=== Exercise ===
Decide whether each of these statements agrees with the text on refunds for payment protection policies, answering yes or no and quoting the words that settle it. (a) Most of the complaints upheld by the Financial Ombudsman Service concern regular premium policies. (b) A template letter can be downloaded at the end of the article. (c) The text recommends using a third party reclaim company.

=== Page extract ===
—————

Finally, if the provider did not take reasonable care when giving advice to ensure that the policy was suitable for your needs, for example if the policy is to run out before you finished repaying your loan - effectively leaving you without cover - then again you could claim a refund.

2. Does the type of premium make a difference?

If you have a single premium policy, rather than regular premium, this may also be the foundation for a refund. The FSA and PPI lenders agree in March 2007 that borrowers who had cancelled their single premium policies should be refunded, overturning a previous no-refund policy on these contracts. This means that if you've cancelled a single premium policy for any reason, you can now claim a proportional refund, plus interest.

The Financial Ombudsman Service says the majority of complaints that it upholds are related to single premium policies sold on unsecured loans.

3. How can I get a refund?

Write to your lender and ask for a review. You can download a template letter at the end of this article.

If it rejects your request, take the matter to the Financial Ombudsman Service. If you want to check the costs of your policy, ask your lender to send you a breakdown of your account - without paperwork a refund is unlikely. Don't use a third party reclaim company, as it will take a large chunk of any compensation.

—————

=== Excerpted data ===
[TM] MgCu2B2 (I4/mmm): density of states N(E) averaged over approximately EF ± 0.2 eV = 0.343 states/eV per atom
[DFT-r2SCAN] tetragonal LaFe2SiP (I4mm, tetragonal): density of states N(E) averaged over approximately EF ± 0.2 eV = 0.531 states/eV per atom
[DFT-r2SCAN] trigonal Zr6C2N (P-31m, trigonal): density of states N(E) averaged over approximately EF ± 0.2 eV = 0.847 states/eV per atom
[DFT (LDA)] LaCr2Si2C (P4/mmm), -0.5% uniaxial strain along [001]: density of states N(E) averaged over approximately EF ± 0.2 eV = 0.704 states/eV per atom, elastic strain energy = 0.318 meV/atom, longitudinal stress in uniaxial tension (+) or compression (−) = -1.379 GPa
[DFT-PBEsol] cubic MoFeCoPb (F-43m, cubic), on the lattice of CrFeCoPb: density of states N(E) averaged over approximately EF ± 0.2 eV = 0.882 states/eV per atom, average vF = 2.006 10⁵ m/s, spin polarization near EF = 56.76 %, maximum site-projected spin moment = 1.290 Bohr magnetons
[DFT-HSE06] tetragonal RuCu8 (I4/mmm, tetragonal), on the lattice of RuNi8: density of states N(E) averaged over approximately EF ± 0.2 eV = 0.441 states/eV per atom
[DFT-HSE06] hexagonal Ti3Fe2Ga3 (P-62m, hexagonal): density of states N(E) averaged over approximately EF ± 0.2 eV = 0.557 states/eV per atom, VRH shear modulus G = 86.39 GPa, Young's modulus (Voigt–Reuss–Hill average) = 218.6 GPa, second-order elastic constant C11 = 268.1 GPa, second-order elastic constant C12 = 116.1 GPa, second-order elastic constant C13 = 89.30 GPa
[optB86b-vdW] Al4NAs3 (Amm2), +1.5% biaxial strain in the (001) plane (remark: doubtful: the average over energy may be far from the value at the Fermi level itself, and can even change the other way): density of states N(E) averaged over approximately EF ± 0.2 eV = 0.111 states/eV per atom
[DFT-PBEsol] cubic RuIr7 (Fm-3m, cubic): density of states N(E) averaged over approximately EF ± 0.2 eV = 0.849 states/eV per atom, VRH shear modulus G = 248.3 GPa, Young's modulus (Voigt–Reuss–Hill average) = 613.0 GPa, second-order elastic constant C11 = 649.6 GPa, second-order elastic constant C12 = 251.8 GPa, second-order elastic constant C44 = 288.1 GPa
[MS1] Rh5Al (P4/mmm): density of states N(E) averaged over approximately EF ± 0.2 eV = 0.968 states/eV per atom
[DFT-HSE06] rhombohedral Zn2Sn2SeTe3 (R3m, rhombohedral): density of states N(E) averaged over approximately EF ± 0.2 eV = 0.104 states/eV per atom
[AM05] tetragonal CaCuNiGa2 (I-4m2, tetragonal): density of states N(E) averaged over approximately EF ± 0.2 eV = 0.529 states/eV per atom
[r2SCAN+SOC] eta-Ti3N2: density of states N(E) averaged over approximately EF ± 0.2 eV = 0.408 states/eV per atom
[DFT-r2SCAN] rhombohedral GeSbTe3 (R3m, rhombohedral), -2.4% uniaxial strain along [1-100]: density of states N(E) averaged over approximately EF ± 0.2 eV = 0.441 states/eV per atom
[DFT-r2SCAN] C49 ZrSi2, -1% biaxial strain in the (001) plane: density of states N(E) averaged over approximately EF ± 0.2 eV = 0.211 states/eV per atom, elastic strain energy = 2.666 meV/atom, ⟨σ∥⟩ (tension positive) = -2.613 GPa
[SCAN] cubic CdLaAuGa (F-43m, cubic): density of states N(E) averaged over approximately EF ± 0.2 eV = 0.367 states/eV per atom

—————

=== Solution ===
(a) No: "the majority of complaints that it upholds are related to single premium policies sold on unsecured loans".
(b) Yes: "You can download a template letter at the end of this article."
(c) No: "Don't use a third party reclaim company, as it will take a large chunk of any compensation."